The (in)congruence effects of organizational green compensation and employee green conscientiousness on pro-environmental behavior: evidence from China

BMC Psychol. 2024 Nov 5;12(1):623. doi: 10.1186/s40359-024-02122-9.

Abstract

Background: In past decades, the Chinese government has enacted a series of ecological policies to encourage organizations, the pivotal institutional agents implementing national policies, and employees, the crucial micro-actors engaging in ecological construction, to bring about employee pro-environmental behavior (EPEB) which is the foundation to realize nation's ecological strategies. Yet, the effectiveness of a widely adopted organizational-level green management practice "organizational green compensation" (OGC) and a typical individual-level green personality trait "employee green conscientiousness" (EGC) have been explored alone, ignoring the prevalence of various OGC-EGC combinations and failing to clarify the potential influences of OGC-EGC (in)congruence on EPEB. Our research endeavors to address this limitation by resolving the following two problems: What are the (in)congruence effects of OGC and EGC on EPEB in the Chinese context? And what is the underlying mechanism?

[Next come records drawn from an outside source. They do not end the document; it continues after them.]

orthorhombic Mn2Si (manganese silicide) (Fddd), neutral v_Si, Si-rich
functional: ML-r2SCAN
change in total magnetic moment: 1.32 μ_B

cubic YMo4Ta4Se4 (yttrium molybdenum tantalum selenide) (F-43m), neutral v_Ta, Ta-rich
functional: ML-r2SCAN
change in total magnetic moment: 0.00 μ_B

orthorhombic MgPd2Po4Si (Pmn21), neutral v_Si, Si-rich
functional: ML-r2SCAN
change in total magnetic moment: 0.00 μ_B

MnV2SeO7 (P-1), neutral Mn vacancy, Mn-rich
functional: ML-r2SCAN+U
change in total magnetic moment: -5.75 μ_B

orthorhombic YCrC2 (yttrium chromium carbide) (Amm2), neutral v_Y, Y-rich
functional: ML-r2SCAN
change in total magnetic moment: 0.03 μ_B

CuInGe2P4 (P212121), neutral Ge vacancy, Ge-rich
functional: ML-r2SCAN+rVV10
change in total magnetic moment: 0.01 μ_B

Sr2ScS3 (P-3m1), neutral S vacancy, S-rich
functional: ML-r2SCAN
change in total magnetic moment: 0.00 μ_B

In3CoO6 (R-3), neutral Co vacancy, Co-rich
functional: ML-r2SCAN
change in total magnetic moment: 2.17 μ_B

SrGe4O9 (P321), neutral O vacancy, O-rich
functional: ML-r2SCAN
change in total magnetic moment: 0.00 μ_B

tetragonal GeP4SnZn2 (I-4), neutral v_P, P-rich
functional: ML-r2SCAN
change in total magnetic moment: 1.00 μ_B

orthorhombic Ti3Al2B2 (titanium aluminum boride) (Cmmm), neutral v_Al, Al-rich
functional: ML-r2SCAN
change in total magnetic moment: -0.01 μ_B

VSn2 (Fm-3m), neutral V vacancy, V-rich
functional: ML-r2SCAN
change in total magnetic moment: 2.44 μ_B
{"formula": "amorphous P₀.₅₅Sr₀.₃₂Y₀.₀₉B₀.₀₄O₁.₄₉N₀.₂₆", "xc": "ML-r²SCAN+rVV10", "remark": "a learned potential made the glass", "Young's modulus E [GPa]": 61}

Methods: Study 1 surveyed EGC, OGC, and EPEB among 778 subordinate-supervisor dyads and sought to test two single effects and three sets of comparisons between and within the congruence and incongruence effects using the methodology of polynomial regression and response surface analysis. Study 2 measured EGC, OGC, employee environmental commitment (EEC), and EPEB among 713 subordinate-supervisor dyads and attempted to verify the mediating role of EEC employing the block variable approach.

Results: Study 1 found that OGC and EGC independently, positively promote EPEB (ß = 0.39, p < 0.001; ß = 0.24, p < 0.001), the OGC-EGC congruence relates to higher EPEB compared to the OGC-EGC incongruence (p11 = 3.77, 95% CI = [0.71, 23.04]; p10 = - 0.65, 95% CI = [- 25.80, 0.42]; [α345] = - 0.24, 95% CI = [- 0.41, - 0.07]), the EPEB level is higher when the OGC-EGC congruence is at a high rather than low level ([α12] = 0.51, 95% CI = [0.39, 0.62]), and the EPEB level under the high-low combination is lower than that under the low-high combination ([α12] = - 0.20, 95% CI = [- 0.38, - 0.02]). Study 2 further confirmed that EEC plays a mediating role during the OGC-EGC-EPEB relationships (the indirect effect = 0.14, 95% CI = [0.08, 0.20]).

Conclusion: This research substantiates the value of OGC-EGC (in)congruence to fully understand EPEB variations such that, EPEB will be boosted (hampered) when OGC is (in)congruent with EGC; a higher congruence between OGC and EGC leads to higher EPEB, the high-low combination of OGC and EGC results in lower EPEB compared to the low-high combination, and EEC plays a mediating role in the above relationships, offering the Chinese evidence and providing theoretical and practical implications for the optimization of the OGC-EGC combinations to strengthen EPEB.

Keywords: Employee environmental commitment; Employee green conscientiousness; Employee pro-environmental behavior; Organizational green compensation; Polynomial regression.